__Description of the task__.
In the piece about Romney's words on freedom and religion, what generic term is Romney said to have possibly used in place of Jesus Christ in his speech?

[Opening Text segment section]

In conclusion, Romney’s words are almost perfectly in line with his church’s teachings that one cannot be truly free without Jesus Christ, because only religion can open one’s soul to allow communion with God, and release the bondages false traditions keep us under.

For example, if you have a glass of wine with your meal you are not truly free because you allow a false tradition to bond you. If you choose to express your love for someone of the same sex you are not truly free because you chose to bond yourself in something ungodly.

If Romney replaced Jesus Christ in his speech with a generic term of “religion” he did it for political reasons only.

He said, “I believe in my Mormon faith and I endeavor to live by it. My faith is the faith of my fathers — I will be true to them and to my beliefs.”

So, if he is to be true to his beliefs he would have to say that Jesus Christ brings freedom (to) , however, that would exclude all other non-Jesus religions from being able to bring freedom (to).

My final conclusion is that Romney is throwing empty, yet Mormon-influenced rhetorical language hoping to create some “ethos of Romney” and convince the religious folk of America that he’s a freedom and religion loving guy, and he’s non-threatening and he just only sees the similarities in people, not the differences.

The notion that freedom and religion can’t exist one without the other is a fabrication stemming from his church’s moral teachings. And his church’s teachings are nothing but an attempt to manipulate the concept of freedom of choice, by saying that Jesus gives one the freedom to choose what Jesus says is right, and that’s the only true freedom.

6 responses so far

6 Responses to “Romney Redefines Freedom to Include Religion”

  1. Dane Andradeon 07 Dec 2007 at 12:26 pm 1

    I wouldn’t say he redefined it to include religion, rather, he redefined it as religion. Far worse.

  2. Manaon 07 Dec 2007 at 1:34 pm 2

    Dane, you are right. I meant it as “included religion in the freedom equation.” But yes it is far worse.

[Closing Text segment section]
[Opening Excerpted data section]

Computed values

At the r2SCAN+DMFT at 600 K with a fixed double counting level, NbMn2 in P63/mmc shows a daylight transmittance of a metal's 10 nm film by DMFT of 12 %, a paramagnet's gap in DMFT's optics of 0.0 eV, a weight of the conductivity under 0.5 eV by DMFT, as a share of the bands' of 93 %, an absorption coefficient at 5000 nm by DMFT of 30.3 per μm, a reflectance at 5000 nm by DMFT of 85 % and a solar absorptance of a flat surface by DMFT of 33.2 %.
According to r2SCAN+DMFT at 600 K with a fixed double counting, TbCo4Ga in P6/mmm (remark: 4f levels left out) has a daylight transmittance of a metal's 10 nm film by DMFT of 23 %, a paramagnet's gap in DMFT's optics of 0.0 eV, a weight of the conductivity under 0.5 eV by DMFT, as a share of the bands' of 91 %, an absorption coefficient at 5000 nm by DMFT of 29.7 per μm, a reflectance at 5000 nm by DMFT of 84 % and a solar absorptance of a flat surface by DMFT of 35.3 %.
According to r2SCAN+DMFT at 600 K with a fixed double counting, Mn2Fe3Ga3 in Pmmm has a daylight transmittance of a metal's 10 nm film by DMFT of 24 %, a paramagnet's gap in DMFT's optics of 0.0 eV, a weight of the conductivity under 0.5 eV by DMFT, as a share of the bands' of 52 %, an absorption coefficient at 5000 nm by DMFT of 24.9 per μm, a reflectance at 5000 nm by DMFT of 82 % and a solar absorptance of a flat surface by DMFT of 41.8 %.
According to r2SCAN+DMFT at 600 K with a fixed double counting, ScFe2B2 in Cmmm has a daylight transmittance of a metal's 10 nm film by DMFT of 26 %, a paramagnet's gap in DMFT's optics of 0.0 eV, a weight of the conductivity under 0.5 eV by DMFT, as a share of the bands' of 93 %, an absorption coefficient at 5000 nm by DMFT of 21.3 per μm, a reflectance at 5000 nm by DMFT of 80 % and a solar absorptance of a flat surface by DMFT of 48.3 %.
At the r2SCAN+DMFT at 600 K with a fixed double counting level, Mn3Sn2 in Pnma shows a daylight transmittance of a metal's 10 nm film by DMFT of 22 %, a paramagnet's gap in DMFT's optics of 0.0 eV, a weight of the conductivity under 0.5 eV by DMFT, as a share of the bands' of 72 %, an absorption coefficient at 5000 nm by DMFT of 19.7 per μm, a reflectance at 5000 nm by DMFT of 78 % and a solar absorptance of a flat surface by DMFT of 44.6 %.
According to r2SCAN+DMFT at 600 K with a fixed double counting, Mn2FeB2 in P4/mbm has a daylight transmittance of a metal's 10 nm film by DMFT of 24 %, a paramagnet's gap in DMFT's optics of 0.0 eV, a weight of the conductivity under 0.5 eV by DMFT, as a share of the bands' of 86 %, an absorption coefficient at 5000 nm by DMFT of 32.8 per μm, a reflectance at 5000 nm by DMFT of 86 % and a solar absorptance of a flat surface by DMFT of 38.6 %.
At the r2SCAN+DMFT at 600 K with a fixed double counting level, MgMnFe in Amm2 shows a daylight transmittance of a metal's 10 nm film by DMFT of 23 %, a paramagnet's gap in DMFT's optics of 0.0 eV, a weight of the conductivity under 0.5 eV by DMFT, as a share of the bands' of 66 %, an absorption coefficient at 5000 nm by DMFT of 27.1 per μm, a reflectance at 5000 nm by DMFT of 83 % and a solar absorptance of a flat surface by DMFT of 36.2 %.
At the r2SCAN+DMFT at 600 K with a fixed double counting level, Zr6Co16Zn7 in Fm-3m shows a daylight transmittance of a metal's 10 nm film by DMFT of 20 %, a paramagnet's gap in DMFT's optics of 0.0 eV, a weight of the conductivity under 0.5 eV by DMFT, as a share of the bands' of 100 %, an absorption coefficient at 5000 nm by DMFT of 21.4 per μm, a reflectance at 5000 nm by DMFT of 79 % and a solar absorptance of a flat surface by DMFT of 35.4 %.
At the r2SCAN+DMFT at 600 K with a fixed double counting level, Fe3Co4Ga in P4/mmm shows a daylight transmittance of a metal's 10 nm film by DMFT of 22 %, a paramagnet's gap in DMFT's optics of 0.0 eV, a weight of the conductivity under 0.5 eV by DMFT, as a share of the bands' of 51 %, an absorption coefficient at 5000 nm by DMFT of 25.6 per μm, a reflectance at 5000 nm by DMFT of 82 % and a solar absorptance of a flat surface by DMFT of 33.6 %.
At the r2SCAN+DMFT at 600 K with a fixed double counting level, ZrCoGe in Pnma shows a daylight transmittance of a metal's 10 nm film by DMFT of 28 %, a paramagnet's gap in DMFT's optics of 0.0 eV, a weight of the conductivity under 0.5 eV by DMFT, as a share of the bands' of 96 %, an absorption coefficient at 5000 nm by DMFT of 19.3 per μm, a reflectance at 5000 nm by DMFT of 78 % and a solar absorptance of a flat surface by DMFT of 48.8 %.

[Closing Excerpted data section]
[Opening Excerpted data section]

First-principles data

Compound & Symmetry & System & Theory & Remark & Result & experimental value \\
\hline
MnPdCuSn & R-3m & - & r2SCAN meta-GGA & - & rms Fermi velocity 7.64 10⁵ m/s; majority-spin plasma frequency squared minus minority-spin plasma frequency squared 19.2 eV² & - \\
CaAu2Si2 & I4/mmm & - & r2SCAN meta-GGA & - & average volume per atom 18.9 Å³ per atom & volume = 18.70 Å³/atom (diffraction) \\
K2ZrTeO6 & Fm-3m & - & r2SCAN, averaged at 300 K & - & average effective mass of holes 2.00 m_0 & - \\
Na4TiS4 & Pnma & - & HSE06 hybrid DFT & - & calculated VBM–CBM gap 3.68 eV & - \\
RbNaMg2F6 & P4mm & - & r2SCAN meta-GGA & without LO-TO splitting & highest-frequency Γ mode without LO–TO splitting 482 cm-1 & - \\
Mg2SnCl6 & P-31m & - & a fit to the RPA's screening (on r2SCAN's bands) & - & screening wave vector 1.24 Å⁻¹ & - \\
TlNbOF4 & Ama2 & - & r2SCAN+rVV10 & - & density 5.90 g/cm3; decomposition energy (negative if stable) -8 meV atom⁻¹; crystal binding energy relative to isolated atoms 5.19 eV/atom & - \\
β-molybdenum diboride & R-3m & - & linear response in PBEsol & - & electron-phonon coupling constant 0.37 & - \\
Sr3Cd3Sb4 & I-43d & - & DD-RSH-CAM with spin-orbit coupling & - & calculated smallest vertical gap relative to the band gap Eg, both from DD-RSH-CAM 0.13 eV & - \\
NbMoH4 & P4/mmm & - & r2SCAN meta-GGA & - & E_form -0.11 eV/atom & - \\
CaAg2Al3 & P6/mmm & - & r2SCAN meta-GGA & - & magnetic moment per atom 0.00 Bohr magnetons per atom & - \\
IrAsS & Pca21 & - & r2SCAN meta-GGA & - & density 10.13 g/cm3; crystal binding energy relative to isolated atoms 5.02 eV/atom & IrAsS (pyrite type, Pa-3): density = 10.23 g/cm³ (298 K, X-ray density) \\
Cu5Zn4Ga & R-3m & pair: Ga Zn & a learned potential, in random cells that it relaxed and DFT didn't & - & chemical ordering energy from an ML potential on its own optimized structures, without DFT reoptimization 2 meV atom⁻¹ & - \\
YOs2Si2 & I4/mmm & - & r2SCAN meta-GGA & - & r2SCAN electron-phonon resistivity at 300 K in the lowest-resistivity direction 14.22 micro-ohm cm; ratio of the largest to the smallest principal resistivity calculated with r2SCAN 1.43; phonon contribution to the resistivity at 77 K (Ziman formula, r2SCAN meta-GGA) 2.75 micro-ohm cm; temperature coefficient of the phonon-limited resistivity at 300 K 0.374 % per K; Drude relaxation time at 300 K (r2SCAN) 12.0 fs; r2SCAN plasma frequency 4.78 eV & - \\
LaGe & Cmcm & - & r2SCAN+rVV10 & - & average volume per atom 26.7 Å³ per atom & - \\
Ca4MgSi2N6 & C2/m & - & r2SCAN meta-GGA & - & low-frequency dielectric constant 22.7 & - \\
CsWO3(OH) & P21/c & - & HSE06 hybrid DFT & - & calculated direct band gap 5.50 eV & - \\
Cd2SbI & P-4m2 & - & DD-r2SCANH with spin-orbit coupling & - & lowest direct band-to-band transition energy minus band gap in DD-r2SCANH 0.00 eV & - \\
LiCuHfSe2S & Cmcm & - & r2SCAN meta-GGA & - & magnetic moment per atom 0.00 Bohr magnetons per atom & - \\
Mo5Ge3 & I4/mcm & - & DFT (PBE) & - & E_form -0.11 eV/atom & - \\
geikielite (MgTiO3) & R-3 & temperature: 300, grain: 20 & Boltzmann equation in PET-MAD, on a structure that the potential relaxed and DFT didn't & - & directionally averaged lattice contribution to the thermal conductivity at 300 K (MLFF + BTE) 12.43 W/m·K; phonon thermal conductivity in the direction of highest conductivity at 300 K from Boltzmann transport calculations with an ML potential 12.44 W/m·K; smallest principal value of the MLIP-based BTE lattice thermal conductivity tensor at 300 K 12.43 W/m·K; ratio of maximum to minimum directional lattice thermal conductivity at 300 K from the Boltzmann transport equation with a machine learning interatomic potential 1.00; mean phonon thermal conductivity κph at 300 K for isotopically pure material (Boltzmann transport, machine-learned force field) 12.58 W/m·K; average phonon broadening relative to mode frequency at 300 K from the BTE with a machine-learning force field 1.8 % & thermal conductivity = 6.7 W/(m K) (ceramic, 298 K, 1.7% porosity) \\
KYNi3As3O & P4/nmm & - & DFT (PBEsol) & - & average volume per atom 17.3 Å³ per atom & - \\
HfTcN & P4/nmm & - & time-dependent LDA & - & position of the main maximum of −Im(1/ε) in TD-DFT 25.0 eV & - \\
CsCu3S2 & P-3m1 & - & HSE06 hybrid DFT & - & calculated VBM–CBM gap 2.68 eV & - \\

[Closing Excerpted data section]
[Opening Excerpted data section]

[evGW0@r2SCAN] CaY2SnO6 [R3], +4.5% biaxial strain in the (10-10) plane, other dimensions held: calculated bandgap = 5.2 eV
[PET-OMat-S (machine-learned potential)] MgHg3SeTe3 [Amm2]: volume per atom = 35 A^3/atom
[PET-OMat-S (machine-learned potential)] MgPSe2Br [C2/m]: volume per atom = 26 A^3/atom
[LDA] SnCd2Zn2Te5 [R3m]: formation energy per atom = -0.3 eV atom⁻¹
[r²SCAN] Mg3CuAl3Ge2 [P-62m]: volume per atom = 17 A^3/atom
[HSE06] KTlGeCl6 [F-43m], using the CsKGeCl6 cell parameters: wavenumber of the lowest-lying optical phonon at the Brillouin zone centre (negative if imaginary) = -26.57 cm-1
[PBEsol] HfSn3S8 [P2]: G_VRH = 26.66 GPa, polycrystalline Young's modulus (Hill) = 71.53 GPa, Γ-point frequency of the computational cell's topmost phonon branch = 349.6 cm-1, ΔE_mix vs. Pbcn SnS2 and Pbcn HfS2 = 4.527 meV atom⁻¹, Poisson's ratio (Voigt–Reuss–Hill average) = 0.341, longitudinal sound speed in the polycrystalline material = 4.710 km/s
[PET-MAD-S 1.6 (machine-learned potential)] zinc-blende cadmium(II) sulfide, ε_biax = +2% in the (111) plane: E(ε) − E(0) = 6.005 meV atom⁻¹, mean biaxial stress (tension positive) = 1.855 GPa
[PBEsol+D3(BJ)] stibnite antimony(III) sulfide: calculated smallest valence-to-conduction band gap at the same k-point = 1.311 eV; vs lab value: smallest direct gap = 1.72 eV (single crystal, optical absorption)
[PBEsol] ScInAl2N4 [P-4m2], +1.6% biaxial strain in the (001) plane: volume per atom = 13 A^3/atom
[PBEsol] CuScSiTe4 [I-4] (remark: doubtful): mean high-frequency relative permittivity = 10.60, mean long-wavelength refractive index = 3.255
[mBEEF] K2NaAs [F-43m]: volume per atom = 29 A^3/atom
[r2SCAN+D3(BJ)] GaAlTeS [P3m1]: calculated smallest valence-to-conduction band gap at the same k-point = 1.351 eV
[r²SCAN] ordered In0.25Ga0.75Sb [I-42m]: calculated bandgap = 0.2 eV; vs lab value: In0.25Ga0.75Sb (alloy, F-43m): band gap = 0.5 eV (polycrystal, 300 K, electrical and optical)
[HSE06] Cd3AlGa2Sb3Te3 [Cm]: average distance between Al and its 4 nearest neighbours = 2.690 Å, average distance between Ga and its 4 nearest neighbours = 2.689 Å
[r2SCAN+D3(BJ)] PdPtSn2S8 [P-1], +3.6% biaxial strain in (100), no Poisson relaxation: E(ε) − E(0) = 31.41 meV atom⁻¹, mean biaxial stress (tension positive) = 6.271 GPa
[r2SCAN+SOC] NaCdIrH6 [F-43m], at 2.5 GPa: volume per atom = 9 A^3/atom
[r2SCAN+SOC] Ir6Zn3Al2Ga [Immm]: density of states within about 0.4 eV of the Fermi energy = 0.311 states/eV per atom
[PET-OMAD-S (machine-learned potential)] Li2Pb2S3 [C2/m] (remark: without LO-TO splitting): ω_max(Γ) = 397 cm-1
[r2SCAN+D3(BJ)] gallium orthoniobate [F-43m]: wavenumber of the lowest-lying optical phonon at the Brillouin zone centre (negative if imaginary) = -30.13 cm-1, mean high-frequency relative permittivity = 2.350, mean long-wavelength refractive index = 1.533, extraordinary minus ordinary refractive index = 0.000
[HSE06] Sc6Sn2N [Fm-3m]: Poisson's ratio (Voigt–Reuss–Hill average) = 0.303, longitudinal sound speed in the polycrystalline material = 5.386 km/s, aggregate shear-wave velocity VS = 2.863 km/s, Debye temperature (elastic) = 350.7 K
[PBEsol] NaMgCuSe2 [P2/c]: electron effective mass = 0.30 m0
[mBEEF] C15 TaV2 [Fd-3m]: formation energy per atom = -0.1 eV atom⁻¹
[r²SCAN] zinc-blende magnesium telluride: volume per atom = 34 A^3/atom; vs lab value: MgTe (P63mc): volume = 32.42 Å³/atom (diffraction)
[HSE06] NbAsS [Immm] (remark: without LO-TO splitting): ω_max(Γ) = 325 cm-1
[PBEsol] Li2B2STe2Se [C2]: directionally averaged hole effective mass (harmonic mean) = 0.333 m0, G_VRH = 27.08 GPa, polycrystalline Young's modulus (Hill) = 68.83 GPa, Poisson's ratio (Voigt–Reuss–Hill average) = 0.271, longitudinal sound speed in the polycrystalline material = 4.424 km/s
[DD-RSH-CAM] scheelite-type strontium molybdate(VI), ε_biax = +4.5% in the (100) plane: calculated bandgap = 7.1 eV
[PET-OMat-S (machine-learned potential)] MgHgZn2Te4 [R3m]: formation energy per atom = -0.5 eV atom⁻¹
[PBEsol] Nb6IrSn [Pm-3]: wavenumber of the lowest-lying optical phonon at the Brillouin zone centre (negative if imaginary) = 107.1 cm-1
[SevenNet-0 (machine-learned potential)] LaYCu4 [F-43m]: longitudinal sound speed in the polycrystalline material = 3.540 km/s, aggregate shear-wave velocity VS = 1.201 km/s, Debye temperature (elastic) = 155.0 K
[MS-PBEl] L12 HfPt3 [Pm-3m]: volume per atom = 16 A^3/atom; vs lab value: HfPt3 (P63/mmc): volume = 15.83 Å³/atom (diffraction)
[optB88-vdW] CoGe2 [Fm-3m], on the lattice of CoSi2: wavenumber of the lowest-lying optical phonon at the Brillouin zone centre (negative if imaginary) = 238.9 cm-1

[Closing Excerpted data section]

__Answer section__.
"religion"